Rampling hadn’t seen the show before being offered the role, but, upon watching it, quickly understood why the project was right for her.

“I probably wouldn’t have watched it [normally], because I might have thought, ‘Oh, serial killers, I’m not into that kind of stuff,’” she says. “But somehow, they make Dexter’s world a world of his own. Michael C. Hall personifies this creature, and makes us really care for him.”

Rampling’s scenes infuse the show with a vital new energy.

“Her performance has been breathtaking,” says Colleton. “She is so intelligent, and the camera absolutely loves her. It picks up every thought that is floating through her head, so she’s always alive on screen, whether she’s speaking or not.”

Rampling, who splits her time between London and France, has been remarkably busy in TV and film over the past few years (IMDB.com has her listed on 18 projects just since 2010) and also tours theaters in Europe — talk about perfect casting — reciting the poems of Sylvia Plath with a cellist accompaniment.

At this point in her almost 50-year acting career, a role like Dr. Vogel not only shows her to be one of our most intriguing actresses, but also demonstrates how Rampling fills roles that few others could play with equal depth.

“My desire and my inner world are getting richer and bigger. That’s one of the advantages of getting older — you get more powerful inside,” she says. “There’s so much said about being frightened of growing older — and I’m as frightened as everybody else — but if you have your world that goes along with you, you find how appreciated it is. Because I’m often asked to do things not only because of what I do, but because of who I am.”

DEXTER

Tonight, 9 p.m., Showtime

Rampling on film

Woody Allen once said that Charlotte Rampling, who played his ideal woman in “Stardust Memories,” has an “interesting neurotic quality.” In this case, Allen was a master of understatement.

We asked Rampling for her thoughts on some of her iconic films.

“Georgy Girl” (1966). Rampling played Meredith, the girlfriend of Alan Bates (left). “That [film]was very strong. it showed the wildness of women at that time — and that was the way I was — who really wanted to live their own lives. Meredith was able to, in a way. She threw away her baby. That film was very much a film of the 1960s.”

“The Night Porter” (1974). Rampling played a concentration camp survivor who is reunited with her Nazi guard. “The challenge you take on when you’re very young is that if it’s a strong film, like ‘Night Porter,’ it forges your path. After ‘Night Porter,’ it was never the same.”

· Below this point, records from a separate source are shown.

Simulation summary

SiC (silicon carbide) in Pnma
functional: r2SCAN
remark: no self-trapped carrier was found
self-trapping energy of the hole polaron: 0.00 eV

SiO₂ (silica) in Im3̄m
functional: r2SCAN
self-trapping energy of the hole polaron: 0.73 eV
ε_STH − ε_VBM: 2.03 eV

KGaO₂ (potassium metagallate) in Pbca
functional: r2SCAN
self-trapping energy of the hole polaron: 0.78 eV
ε_STH − ε_VBM: 1.98 eV

Rb₂CaMgF₆ in P4/mbm
functional: r2SCAN
self-trapping energy of the hole polaron: 1.89 eV
ε_STH − ε_VBM: 4.90 eV
activation energy for hole hopping: 0.25 eV

SrO (strontium oxide) in R3̄m
functional: r2SCAN
self-trapping energy of the hole polaron: 0.40 eV
ε_STH − ε_VBM: 1.32 eV

AgPb₂Nb₃O₁₀ in Imm2
functional: r2SCAN
self-trapping energy of the hole polaron: 0.40 eV
ε_STH − ε_VBM: 0.92 eV

orthorhombic strontium hafnate in Pnma
functional: r2SCAN
self-trapping energy of the hole polaron: 0.56 eV
ε_STH − ε_VBM: 1.63 eV

NaCuP₂O₆ in C2/c
functional: r2SCAN
self-trapping energy of the hole polaron: 1.04 eV
ε_STH − ε_VBM: 1.99 eV

Sr₅O₄Te in Cmcm
functional: r2SCAN
self-trapping energy of the hole polaron: 0.58 eV
ε_STH − ε_VBM: 1.51 eV

Cs2(SH)(SeH) in Pm
functional: r2SCAN+rVV10
self-trapping energy of the hole polaron: 0.72 eV
ε_STH − ε_VBM: 2.30 eV

SrSnF6 in R-3
functional: r2SCAN
self-trapping energy of the hole polaron: 1.92 eV
ε_STH − ε_VBM: 4.60 eV

Mg11Ga18S36 in P1
functional: r2SCAN
self-trapping energy of the hole polaron: 1.06 eV

LiClO₄ (lithium perchlorate) in Pnma
functional: r2SCAN
self-trapping energy of the hole polaron: 1.34 eV
ε_STH − ε_VBM: 3.12 eV

Na₂TcO₄F in I4₁/amd
functional: r2SCAN
self-trapping energy of the hole polaron: 1.25 eV
ε_STH − ε_VBM: 2.51 eV

KCa₂Mo₂O₈(OH)·H₂O in Cm
functional: r2SCAN
self-trapping energy of the hole polaron: 1.37 eV
ε_STH − ε_VBM: 2.96 eV
O-site self-trapped hole (STH) level above the valence band edge: 2.96 eV

CdF₂ (cadmium fluoride) in P4₂/mnm
functional: r2SCAN
self-trapping energy of the hole polaron: 0.62 eV
ε_STH − ε_VBM: 1.80 eV

(N₂O)(SO₂F₂)₃ in P1
functional: r2SCAN+rVV10
self-trapping energy of the hole polaron: 0.13 eV
ε_STH − ε_VBM: 0.64 eV

orthorhombic silicon disulfide
functional: r2SCAN+rVV10
remark: no self-trapped carrier was found
self-trapping energy of the hole polaron: 0.00 eV

SnGeF₄ in Aem2
functional: r2SCAN+rVV10
self-trapping energy of the hole polaron: 1.49 eV
ε_STH − ε_VBM: 3.15 eV

KAsO₃ (potassium metaarsenate) in P1̄
functional: r2SCAN
self-trapping energy of the hole polaron: 1.19 eV
ε_STH − ε_VBM: 2.66 eV

K₂NaSiH₃S₂ in I4cm
functional: r2SCAN
self-trapping energy of the hole polaron: 0.90 eV
ε_STH − ε_VBM: 2.03 eV

BaGe₄O₉ (barium tetragermanate) in C2
functional: r2SCAN
self-trapping energy of the hole polaron: 1.00 eV
ε_STH − ε_VBM: 2.47 eV

Cs₂CaGeCl₆ in Fm3̄m
functional: r2SCAN
self-trapping energy of the hole polaron: 0.96 eV
ε_STH − ε_VBM: 2.20 eV

Ge2Sb2O9 in C2/c
functional: r2SCAN
self-trapping energy of the hole polaron: 0.64 eV
ε_STH − ε_VBM: 1.52 eV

“Stardust Memories” (1980). Rampling was one of Woody Allen’s girlfriends. “That was my finest American film. Woody Allen and I bonded in a fantastic way. You meet people along the way who give you the opportunity to move on creatively. That’s what Woody did in ‘Stardust Memories.’”

“The Verdict” (1982). Rampling plays Paul Newman’s treacherous girlfriend. “Sidney Lumet was one of the great American directors at that time. That [film]was a sort of masterpiece and a powerful expression of American filmmaking. It wasn’t studio-based; it was New York-based, which is what I liked. There was a kind of independence there.”

“Under The Sand” (2000). Rampling plays a French woman whose husband vanishes. “The woman in ‘Under The Sand’ is me — [director] Francois Ozon built it around me. The story was about grieving, and I’d had a big process of non-grieving for things that had happened. This film became an opening out into the next part of my life. I was in my 50s, and that sent me on my way again.”